* EXERCISE GOAL: Lines before the one containing "Pt 0 0 10.33" are excluded; reproduce that line and all lines after it in the entries below, exactly.

[[ DATA EXCERPTS open ]]

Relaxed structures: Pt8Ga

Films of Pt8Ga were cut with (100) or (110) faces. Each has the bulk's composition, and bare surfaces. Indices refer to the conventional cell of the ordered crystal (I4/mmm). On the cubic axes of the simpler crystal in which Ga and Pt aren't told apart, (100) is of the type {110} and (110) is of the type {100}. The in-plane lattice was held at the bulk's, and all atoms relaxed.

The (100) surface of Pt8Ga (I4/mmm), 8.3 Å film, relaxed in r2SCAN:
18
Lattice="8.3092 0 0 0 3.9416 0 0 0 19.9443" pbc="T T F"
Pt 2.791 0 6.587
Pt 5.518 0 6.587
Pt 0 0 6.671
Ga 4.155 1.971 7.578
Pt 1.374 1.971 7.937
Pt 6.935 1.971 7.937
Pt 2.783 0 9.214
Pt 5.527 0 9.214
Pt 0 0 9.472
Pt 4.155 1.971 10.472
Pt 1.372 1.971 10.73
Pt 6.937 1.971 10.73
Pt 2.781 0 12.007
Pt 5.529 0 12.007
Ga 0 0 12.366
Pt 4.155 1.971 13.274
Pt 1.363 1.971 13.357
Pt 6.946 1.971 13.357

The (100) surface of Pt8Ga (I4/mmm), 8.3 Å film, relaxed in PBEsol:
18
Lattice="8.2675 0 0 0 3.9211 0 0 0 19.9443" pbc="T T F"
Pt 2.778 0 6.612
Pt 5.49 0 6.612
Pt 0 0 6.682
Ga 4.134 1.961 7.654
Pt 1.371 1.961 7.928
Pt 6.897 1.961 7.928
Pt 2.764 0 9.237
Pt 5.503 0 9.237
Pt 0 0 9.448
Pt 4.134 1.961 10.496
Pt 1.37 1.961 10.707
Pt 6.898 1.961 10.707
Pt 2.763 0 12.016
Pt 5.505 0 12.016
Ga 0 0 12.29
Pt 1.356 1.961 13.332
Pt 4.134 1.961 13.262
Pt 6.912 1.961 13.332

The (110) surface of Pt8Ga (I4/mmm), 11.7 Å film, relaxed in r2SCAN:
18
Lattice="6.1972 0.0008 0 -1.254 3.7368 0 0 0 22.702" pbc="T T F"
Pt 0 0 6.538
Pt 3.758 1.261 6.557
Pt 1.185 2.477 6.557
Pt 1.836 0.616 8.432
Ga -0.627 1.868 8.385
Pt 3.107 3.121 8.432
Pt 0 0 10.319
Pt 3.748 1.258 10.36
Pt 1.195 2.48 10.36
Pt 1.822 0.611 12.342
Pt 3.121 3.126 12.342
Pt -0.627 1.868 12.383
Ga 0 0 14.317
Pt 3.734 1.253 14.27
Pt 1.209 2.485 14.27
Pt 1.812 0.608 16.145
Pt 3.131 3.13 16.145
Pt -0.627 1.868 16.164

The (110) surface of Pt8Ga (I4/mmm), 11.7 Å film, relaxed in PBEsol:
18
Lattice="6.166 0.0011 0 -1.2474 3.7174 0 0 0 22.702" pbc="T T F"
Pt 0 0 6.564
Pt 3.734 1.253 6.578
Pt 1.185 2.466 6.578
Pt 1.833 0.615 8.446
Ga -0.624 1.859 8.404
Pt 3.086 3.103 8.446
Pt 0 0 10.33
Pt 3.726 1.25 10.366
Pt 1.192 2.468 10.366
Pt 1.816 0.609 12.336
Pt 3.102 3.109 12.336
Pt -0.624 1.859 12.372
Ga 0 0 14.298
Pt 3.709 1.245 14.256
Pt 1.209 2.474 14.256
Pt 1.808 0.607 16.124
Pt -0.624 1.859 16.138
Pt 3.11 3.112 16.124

[[ DATA EXCERPTS closed ]]

* OUTPUT FOR THIS EXERCISE:
Pt 0 0 10.33
Pt 3.726 1.25 10.366
Pt 1.192 2.468 10.366
Pt 1.816 0.609 12.336
Pt 3.102 3.109 12.336
Pt -0.624 1.859 12.372
Ga 0 0 14.298
Pt 3.709 1.245 14.256
Pt 1.209 2.474 14.256
Pt 1.808 0.607 16.124
Pt -0.624 1.859 16.138
Pt 3.11 3.112 16.124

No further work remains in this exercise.